## Aim of the task
Set down exactly the lines in the records below that run from the line with "According to r2SCAN, YZr₁₁" to the line with "At the r2SCAN level, Zn₂SnGeN₄", inclusive, and nothing more.

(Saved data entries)

╔══

Calculated properties

formula  symmetry  experimental value  theory  remark  calculated E_g (with SOC) [eV]
TbIrSi3  I4mm  -  r²SCAN  4f levels left out  0.00
monoclinic Mg8PtAg2  C2/m  -  r²SCAN  -  0.00
orthorhombic FeIrZn  Imm2  -  r²SCAN  -  0.00
orthorhombic LiPaZrS4  Imma  -  r²SCAN  -  0.00
trigonal CsTlPb2Sb2  P-3m1  -  HSE  -  0.00
tetragonal MgCu4Sb2  P4_2/mnm  -  HSE  -  0.00
rhombohedral Sr2Pt6AlB  R-3m  -  r²SCAN  -  0.00
tetragonal Sr2ZnBiN  P4/mmm  -  HSE  -  0.00
tetragonal Nb4Ir5Zn  P4/mmm  -  r²SCAN  -  0.00
Y5AsTe5  C2/m  -  HSE  -  0.00
monoclinic PZT 75/25 (Pb4Zr3TiO12)  Pm  -  HSE  -  3.66
monoclinic Ba3CuSn3  C2/m  -  r²SCAN  -  0.00
tetragonal Y5Bi4Sb  I4/m  -  HSE  -  0.00
monoclinic La7Rh4Pt  Cm  -  r²SCAN  -  0.00
orthorhombic AgAu3Zn8  Fmmm  -  r²SCAN  -  0.00
tetragonal niobium tetratelluride (NbTe4)  P4/mcc  band gap 0 eV (metallic, no gap)  HSE  -  0.00
CaZn2Bi2  P-3m1  -  HSE  -  0.00
orthorhombic Mg2ZnBi2  Ibam  -  HSE  -  0.00
monoclinic SrPt4Sb6  C2/c  -  r²SCAN  -  0.09
monoclinic PdTe2Se2  C2/m  -  HSE  -  0.00
BaPt5Sn3  Cmcm  -  r²SCAN  -  0.00
monoclinic AgAu4Ga2  C2/m  -  r²SCAN  -  0.00
monoclinic PdCr2Ta4Se12  C2/m  -  r²SCAN+rVV10  -  0.00
BaZnBiF  P4/nmm  -  HSE  -  0.00
monoclinic Sr3LaV3O12  Cm  -  HSE  -  5.00
orthorhombic SrAu3Sn3  Pmmn  -  r²SCAN  -  0.00
orthorhombic Sc5HfGa6  Immm  -  r²SCAN  -  0.00
Sn3Bi3Sb  P-1  -  r²SCAN+rVV10  -  0.00
orthorhombic LaRh2Sn  Pmmn  -  r²SCAN  -  0.00
tetragonal RuRh2Pt  P4/mmm  -  r²SCAN  -  0.00
monoclinic Y4SnSb2Se  P2/m  -  r²SCAN+rVV10  -  0.00
Ta2Fe3Co  P63/mmc  -  r²SCAN  -  0.00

DFT results

bare TiN(100), bis(ethylcyclopentadienyl)ruthenium adsorbed on a full inhibitor layer of thiophene (bound by thiophene → C4H3S* + ½ H2; 3.9 per nm²), less one molecule per cell,, 1.78 nm² cell by r²SCAN+rVV10 → shortest adsorbate–surface C–Ti distance (C of the adsorbate, Ti of the surface) 2.93 Å, height of the precursor Ru atom above the topmost heavy atom of the undisturbed layer 0.2 Å, adsorbate net charge from Bader analysis -0.02 e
DFT results

Task: estimate the r²SCAN result for Na3CuTi3S8 (R-3m, No. 166).
Answer: site-projected magnetic moment of Cu 0.33 μB and site-projected magnetic moment of Ti -0.24 μB

Q: What does r²SCAN give for C1b MnPtSn?
A: The site-projected magnetic moment of Mn is 4.08 μB, the site-projected magnetic moment of Pt is 0.04 μB and the site-projected magnetic moment of Sn is -0.09 μB.
In experiments on it, the ordered moment is 3.52 μB (cubic half-Heusler, for Mn, 2 K, powder neutron diffraction).

Q: What does r²SCAN give for La6CmO12 (R-3, No. 148)?
A: The Cm magnetic moment is 4.64 μB.

Task: estimate the r2SCAN+U result for Cs3Tl2NpF9 (P-3m1, No. 164).
Answer: site-projected magnetic moment of Np 2.57 μB

Q: What does r²SCAN give for TlPu(SO4)2 (C2/m, No. 12)?
A: The site-projected magnetic moment of Pu is 4.49 μB.

Task: estimate the r2SCAN+U result for Tl3VF6 (R-3m, No. 166).
Answer: site-projected magnetic moment of V 1.54 μB

Q: What does r²SCAN give for VFe6Al (P4/mmm, No. 123)?
A: The site-projected magnetic moment of V is -1.65 μB and the site-projected magnetic moment of Al is -0.12 μB.

Q: What does r²SCAN give for LiCaRuF6 (P-31c, No. 163)?
A: The site-projected magnetic moment of Ru is 0.65 μB.

Task: estimate the r2SCAN+U result for KCdPuBr6 (P-31c, No. 163).
Answer: site-projected magnetic moment of Pu 4.81 μB

Q: What does r2SCAN+rVV10 give for spinel CuCr2Te4?
A: The site-projected magnetic moment of Cu is -0.10 μB, the site-projected magnetic moment of Cr is 3.07 μB and the site-projected magnetic moment of Te is -0.15 μB.
As measured, CuCr2Te4 (Fd-3m) has an ordered moment of 3.1118 μB (spinel, for Cr, 4.2 K, B site).

Q: What does r²SCAN give for V2MnCo9 (P4/mmm, No. 123)?
A: The site-projected magnetic moment of V is -1.26 μB and the site-projected magnetic moment of Mn is 3.52 μB.

Q: What does r²SCAN give for CrRh5Zn2 (I4/mmm)?
A: The site-projected magnetic moment of Cr is 2.57 μB.

Q: What does r²SCAN give for Cu3FeSe4 (P-43m, No. 215)?
A: The site-projected magnetic moment of Cu is -0.07 μB and the site-projected magnetic moment of Fe is 3.09 μB.

Task: estimate the r²SCAN result for NiPd2 (Pnma, No. 62).
Answer: site-projected magnetic moment of Ni 1.14 μB

Q: What does r²SCAN give for EuY(BO3)2 (R-3, No. 148)?
A: The site-projected magnetic moment of Eu is 5.98 μB.

Q: What does r²SCAN give for Pd4PtAu3 (I4/mmm, No. 139)?
A: The site-projected magnetic moment of Pd is 0.20 μB and the site-projected magnetic moment of Pt is 0.36 μB.

Task: estimate the r²SCAN result for Hf6FeSi2 (P-62m, No. 189).
Answer: site-projected magnetic moment of Fe 1.81 μB

Q: What does r²SCAN give for Cs2CuU3O12 (R-3m)?
A: The site-projected magnetic moment of Cu is 0.86 μB and the site-projected magnetic moment of U is 0.03 μB.

Task: estimate the r2SCAN+rVV10 result for Ag6MoBr12 (R-3, No. 148).
Answer: site-projected magnetic moment of Ag -0.07 μB and site-projected magnetic moment of Mo 0.88 μB

Task: estimate the r2SCAN+rVV10 result for FrUSe2 (P63/mmc).
Answer: site-projected magnetic moment of U 2.66 μB and site-projected magnetic moment of Se -0.04 μB

Task: estimate the r²SCAN result for GdF3 (Pnma, No. 62).
Answer: site-projected magnetic moment of Gd 6.89 μB

Task: estimate the r2SCAN+rVV10 result for UPu2Cl8 (C2/m).
Answer: site-projected magnetic moment of U -2.74 μB and site-projected magnetic moment of Pu 5.11 μB

Q: What does r2SCAN+rVV10 give for NaPb2CeTe4 (P2/m)?
A: The site-projected magnetic moment of Ce is 1.05 μB.

Q: What does r²SCAN give for NaSr2CmTi4O12 (P-42m, No. 111)?
A: The Cm magnetic moment is 6.52 μB.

Computed values

| compound | case | functional | conduction-band effective mass [m_e] |
|---|---|---|---|
| cubic AlBiO3 | under an applied pressure of 5 GPa | r²SCAN+SOC | 0.22 |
Simulation summary

At the r2SCAN level, Nb₃Ru₄Cu intermetallic [I4/mmm, no. 139] shows a C11 of 401 GPa, a C12 of 163 GPa, a C13 of 176 GPa, a C33 of 375 GPa, a C44 of 105 GPa and a C66 of 91.0 GPa.
At the r2SCAN+rVV10 level, BiMnSe₂Br [Pnma, no. 62] shows a C11 of 65.9 GPa, a C12 of 30.0 GPa, a C13 of 25.6 GPa, a C22 of 82.7 GPa, a C23 of 28.0 GPa and a C33 of 57.2 GPa.
At the r2SCAN+rVV10 level, BiSbSe₃ [Pnma, no. 62] shows a C44 of 5.9 GPa, a C55 of 8.3 GPa and a C66 of 20.2 GPa.
At the r2SCAN level, TiTa₆C₃S₆ [C2/m, no. 12] shows a C44 of 81.1 GPa, a C55 of 81.2 GPa, a C66 of 108 GPa, a C15 of 7.6 GPa, a C25 of -6.4 GPa and a C35 of 0.9 GPa.
At the r2SCAN level, ScPd₄CuGa₂ intermetallic [P4/mmm, no. 123] shows a C11 of 230 GPa, a C12 of 88.0 GPa, a C13 of 146 GPa, a C33 of 174 GPa, a C44 of 63.9 GPa and a C66 of 6.9 GPa.
At the r2SCAN level, Cr2VS4 [Cm] shows a C44 of 67.8 GPa, a C55 of 57.5 GPa, a C66 of 57.0 GPa, a C15 of -11.8 GPa, a C25 of 9.2 GPa and a C35 of 19.8 GPa.
At the r2SCAN level, SrIrGa₄ intermetallic [Pmma, no. 51] shows a C11 of 123 GPa, a C12 of 68.4 GPa, a C13 of 38.2 GPa, a C22 of 134 GPa, a C23 of 47.1 GPa and a C33 of 101 GPa.
At the r2SCAN level, Ca₃NbO₆ (calcium niobium oxide) [P2₁/c, no. 14] shows a C46 of -1.5 GPa.
According to r2SCAN+U, BaYCr₂O₈ (barium yttrium chromium oxide) [C2, no. 5] has a C11 of 72.4 GPa, a C12 of 43.4 GPa, a C13 of 34.7 GPa, a C22 of 80.5 GPa, a C23 of 35.7 GPa and a C33 of 106 GPa.
At the r2SCAN+rVV10 level, Sr₅Bi₂Sb₂ (strontium bismuth antimonide) [Cmce, no. 64] shows a C44 of 15.9 GPa, a C55 of 24.6 GPa and a C66 of 9.3 GPa.
According to r2SCAN+rVV10, C₁₁H₁₆N₂O₆Zn [P1, no. 1] has a C45 of 6.9 GPa, a C46 of 3.4 GPa and a C56 of 2.2 GPa.
At the r2SCAN level, Ag₈OF₆ [R3̄, no. 148] shows a C15 of -1.1 GPa.
According to r2SCAN, YZr₁₁ intermetallic [P6/mmm, no. 191] has a C11 of 124 GPa, a C12 of 76.3 GPa, a C13 of 47.6 GPa, a C33 of 155 GPa and a C44 of 37.1 GPa.
According to r2SCAN, KGaSi (potassium gallium silicide) [P6̄m2, no. 187] has a C11 of 123 GPa, a C12 of 29.1 GPa, a C13 of 4.3 GPa, a C33 of 50.5 GPa and a C44 of 13.8 GPa.
According to r2SCAN, GdCoSi₂ (gadolinium cobalt silicide) [Cmcm, no. 63] has a C44 of 82.1 GPa, a C55 of 52.6 GPa and a C66 of 74.8 GPa.
At the r2SCAN+rVV10 level, Ag2MnGaSe4 [I-4] shows a C16 of -0.4 GPa.
At the r2SCAN level, Ca₃Ni₆Si₂ (calcium nickel silicide) [Im3̄m, no. 229] shows a C11 of 167 GPa, a C12 of 74.8 GPa and a C44 of 70.8 GPa.
According to r2SCAN, CaMg₅In₆ intermetallic [Immm, no. 71] has a C11 of 76.6 GPa, a C12 of 34.9 GPa, a C13 of 24.6 GPa, a C22 of 66.6 GPa, a C23 of 34.9 GPa and a C33 of 68.9 GPa.
At the r2SCAN level, In3GaSn2 [Cmmm] shows a C11 of 62.2 GPa, a C12 of 35.2 GPa, a C13 of 48.4 GPa, a C22 of 50.7 GPa, a C23 of 31.0 GPa and a C33 of 57.7 GPa.
According to r2SCAN+rVV10, LaSc5Sb6 [C2/m] has a C46 of 19.8 GPa.
According to r2SCAN, Y₂ScPt₄Ga₃ intermetallic [P4̄m2, no. 115] has a C11 of 151 GPa, a C12 of 128 GPa, a C13 of 111 GPa, a C33 of 209 GPa, a C44 of 24.9 GPa and a C66 of 70.6 GPa.
According to r2SCAN, Y6Ir5Ag [Immm] has a C44 of 50.4 GPa, a C55 of 33.5 GPa and a C66 of 49.9 GPa.
At the r2SCAN level, Zn₂SnGeN₄ [I4̄, no. 82] shows a C11 of 229 GPa, a C12 of 132 GPa, a C13 of 138 GPa, a C33 of 238 GPa, a C44 of 122 GPa and a C66 of 117 GPa.
According to r2SCAN+U, NiGeAsO₆ [P3̄1c, no. 163] has a C11 of 367 GPa, a C12 of 159 GPa, a C13 of 93.5 GPa, a C33 of 226 GPa, a C44 of 49.6 GPa and a C15 of -18.6 GPa.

Calculated properties

AgLiNa2Te2 (Pmc21) was studied in r2SCAN+rVV10, where its V/N equals 24 Å3/atom.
DFT-LDA run on Ti₃CN₂ [Cmcm, no. 63], (001) surface, film thickness 8.5 Å finished: work function = 3.61 eV
LDA+SOC run on UPS [P4/nmm, no. 129], (100) surface, film thickness 11.1 Å (remark: doubtful) finished: work function = 4.01 eV
r2SCAN+SOC run on Al₂Pt₅Y [I4/mmm, no. 139], (100) surface, film thickness 6.1 Å finished: work function = 4.41 eV
HSE06 hybrid DFT run on Ti3Mo2Zn [P4/mmm], (101) surface, 12.0 Å film finished: work function = 3.34 eV
DFT (PBEsol) run on BiSc₅Te₄ [Immm, no. 71], (010) surface, film thickness 11.7 Å finished: work function = 3.66 eV
r2SCAN+D3(BJ) run on Ga₂S₂Te [R3̄m, no. 166], 2D sheet, 1 layer thick finished: work function = 5.41 eV
DFT (PBEsol) run on orthogersdorffite (NiAsS), (010) surface, film thickness 5.6 Å finished: work function = 4.81 eV
r2SCAN meta-GGA run on AlAg₂ [C2/m, no. 12], (100) surface, film thickness 4.9 Å finished: work function = 4.38 eV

{"formula": "trigonal Ge2Sb2Te5", "xc": "HSE06", "calculated band gap [eV]": 0.58, "observed": "optical gap = 0.5 eV (hexagonal)"}
{"formula": "Ba2Bi2S3Te2", "sg": "P-4m2, tetragonal", "xc": "HSE06", "calculated smallest direct band-gap energy E_g,dir [eV]": 0.85}
{"formula": "NiTlBi3", "sg": "P63/mmc", "xc": "r2SCAN", "total magnetic moment per atom [μB/atom]": 0.00}
{"formula": "β-K2Te2", "xc": "r2SCAN", "r2SCAN electronic dielectric constant": 4.64}
{"formula": "K3Zr2Cl9", "sg": "P63/m", "xc": "HSEsol", "total magnetic moment per atom [μB/atom]": 0.00}
{"formula": "As2Li9Sb", "sg": "R-3m, rhombohedral", "xc": "HSE06", "calculated band gap [eV]": 1.42}
{"formula": "Mn3F10", "sg": "P-1", "xc": "r2SCAN+U", "total magnetic moment per atom [μB/atom]": 0.85}
{"formula": "AgBaFTe", "sg": "P4/nmm, tetragonal", "xc": "r2SCAN+rVV10", "density ρ [g cm⁻³]": 6.65, "formation energy with respect to competing phases [meV per atom]": -57, "cohesive energy (E_coh) [eV per atom]": 4.41}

Calculated properties

* BaTiO3 [Amm2], -0.75% biaxial strain in the (010) plane: PBEsol static k value 165.8 [experimental value: unstrained BaTiO3 (orthorhombic perovskite, Amm2): static permittivity = 800 (213 to 268 K, approximate, below 100 MHz)]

We ran r²SCAN on AgMn2GaS4 (space group Pmn21) and found that its volume is 21.5 Å³ per atom.
When PtBr2 (platinous bromide) (space group C2/m) is calculated with HSE06+D3, the magnetic moment is 0.00 μB per atom.
We ran r²SCAN on Be4Zr3Si2 (space group P-62m) and found that its formation energy is -0.61 eV per atom.
We ran r2SCAN+rVV10 on Cu2GeTe3 (space group Cc) and found that its density is 6.11 g/cm³, its energy above competing phases is 15 meV/atom and its cohesive energy is 3.40 eV/atom. When Cu2GeTe3 (phase not stated) is measured, the density is 5.92 g/cm³.
We ran vdW-DF-cx on γ-copper monobromide and found that its formation energy is -0.20 eV per atom. As measured, it has a formation enthalpy of -104.6 kJ/mol (sphalerite).
When Cr2ErB6 (space group Immm) is calculated with GGA-PBE, the bulk modulus is 237 GPa.
When Np2TlO6 (space group P4/nmm) is calculated with r²SCAN, the formation energy is -2.76 eV per atom.
We ran r2SCAN+U+rVV10 on Mn6Ge11O28 (space group P-1) (remark: the magnetic order is undecided) and found that its magnetic moment is 0.22 μB per atom.
We ran r²SCAN on PbHgEu (space group P63mc) and found that its density is 10.62 g/cm³, its energy above competing phases is -22 meV/atom, its cohesive energy is 2.40 eV/atom and its states at Fermi level is 0.16 per eV per atom.
We ran r²SCAN on MnNaRb2F6 (space group I4/mmm) and found that its density is 4.01 g/cm³, its energy above competing phases is -32 meV/atom and its cohesive energy is 4.15 eV/atom.
When LiH3CO4 (space group P1) is calculated with a learned potential, which relaxed it where DFT didn't, the volume, as a learned potential alone relaxes it is 8.34 Å³ per atom.
When PtFe4P (space group P-3m1) is calculated with r²SCAN, the volume is 12.4 Å³ per atom.
When Zr3Fe3BeGe2 (space group P-62m) is calculated with GGA-PBE, the formation energy is -0.50 eV per atom.
We ran r²SCAN on LiOCN (space group R3m) and found that its computed band gap is 5.35 eV.
We ran r2SCAN+U on NiEu2BaO5 (space group Immm) and found that its density is 7.52 g/cm³.
We ran r²SCAN on Ni4KTe2Se2 (space group I4/mmm) and found that its density is 6.12 g/cm³, its energy above competing phases is 30 meV/atom, its cohesive energy is 3.66 eV/atom and its states at Fermi level is 0.56 per eV per atom.
We ran HSE on Cs2Se (dicesium selenide) (space group P4/mmm) and found that its computed band gap is 1.70 eV.
When RbF·2H2O (space group Fmm2) is calculated with r²SCAN, the volume is 11.1 Å³ per atom.
When CrCaF7 (space group Imma) is calculated with r2SCAN+U (remark: the magnetic order is undecided), the magnetic moment is 0.11 μB per atom.
When Cu2Sr11S7 (space group R3m) (non-spin-polarized) is calculated with r²SCAN, the volume is 31.2 Å³ per atom.
When Ga6Cu2Nd (space group P4/mmm) is calculated with r²SCAN, the volume is 17.3 Å³ per atom.
We ran GGA-PBEsol on CuCaO2 (space group Cmcm) and found that its density is 4.57 g/cm³.
When Mn2CuBaKS4 (space group Cmme) is calculated with r²SCAN, the largest atomic moment is 3.99 μB, the magnetisation is 0.00 T and the lead of parallel spins over the best other order is -148 meV per magnetic atom.
When Co4Li7O11 (space group P1) is calculated with r2SCAN+U, the density is 4.39 g/cm³ and the energy above competing phases is 50 meV/atom.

loss of one Cl atom from adsorbed SiCl2 to the Mo(110) surface, leaving SiCl* and Cl*, at a silicon precoverage of 14.3 atoms per nm², 1.12 nm² cell | RPBE//rev-vdW-DF2 | reverse activation barrier from the separately adsorbed products 0.78 eV | energy of the transition state relative to the gas-phase reactant -0.54 eV | energy of the transition state less that on the clean surface, both relative to the gas 1.56 eV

╚══

## Result
According to r2SCAN, YZr₁₁ intermetallic [P6/mmm, no. 191] has a C11 of 124 GPa, a C12 of 76.3 GPa, a C13 of 47.6 GPa, a C33 of 155 GPa and a C44 of 37.1 GPa.
According to r2SCAN, KGaSi (potassium gallium silicide) [P6̄m2, no. 187] has a C11 of 123 GPa, a C12 of 29.1 GPa, a C13 of 4.3 GPa, a C33 of 50.5 GPa and a C44 of 13.8 GPa.
According to r2SCAN, GdCoSi₂ (gadolinium cobalt silicide) [Cmcm, no. 63] has a C44 of 82.1 GPa, a C55 of 52.6 GPa and a C66 of 74.8 GPa.
At the r2SCAN+rVV10 level, Ag2MnGaSe4 [I-4] shows a C16 of -0.4 GPa.
At the r2SCAN level, Ca₃Ni₆Si₂ (calcium nickel silicide) [Im3̄m, no. 229] shows a C11 of 167 GPa, a C12 of 74.8 GPa and a C44 of 70.8 GPa.
According to r2SCAN, CaMg₅In₆ intermetallic [Immm, no. 71] has a C11 of 76.6 GPa, a C12 of 34.9 GPa, a C13 of 24.6 GPa, a C22 of 66.6 GPa, a C23 of 34.9 GPa and a C33 of 68.9 GPa.
At the r2SCAN level, In3GaSn2 [Cmmm] shows a C11 of 62.2 GPa, a C12 of 35.2 GPa, a C13 of 48.4 GPa, a C22 of 50.7 GPa, a C23 of 31.0 GPa and a C33 of 57.7 GPa.
According to r2SCAN+rVV10, LaSc5Sb6 [C2/m] has a C46 of 19.8 GPa.
According to r2SCAN, Y₂ScPt₄Ga₃ intermetallic [P4̄m2, no. 115] has a C11 of 151 GPa, a C12 of 128 GPa, a C13 of 111 GPa, a C33 of 209 GPa, a C44 of 24.9 GPa and a C66 of 70.6 GPa.
According to r2SCAN, Y6Ir5Ag [Immm] has a C44 of 50.4 GPa, a C55 of 33.5 GPa and a C66 of 49.9 GPa.
At the r2SCAN level, Zn₂SnGeN₄ [I4̄, no. 82] shows a C11 of 229 GPa, a C12 of 132 GPa, a C13 of 138 GPa, a C33 of 238 GPa, a C44 of 122 GPa and a C66 of 117 GPa.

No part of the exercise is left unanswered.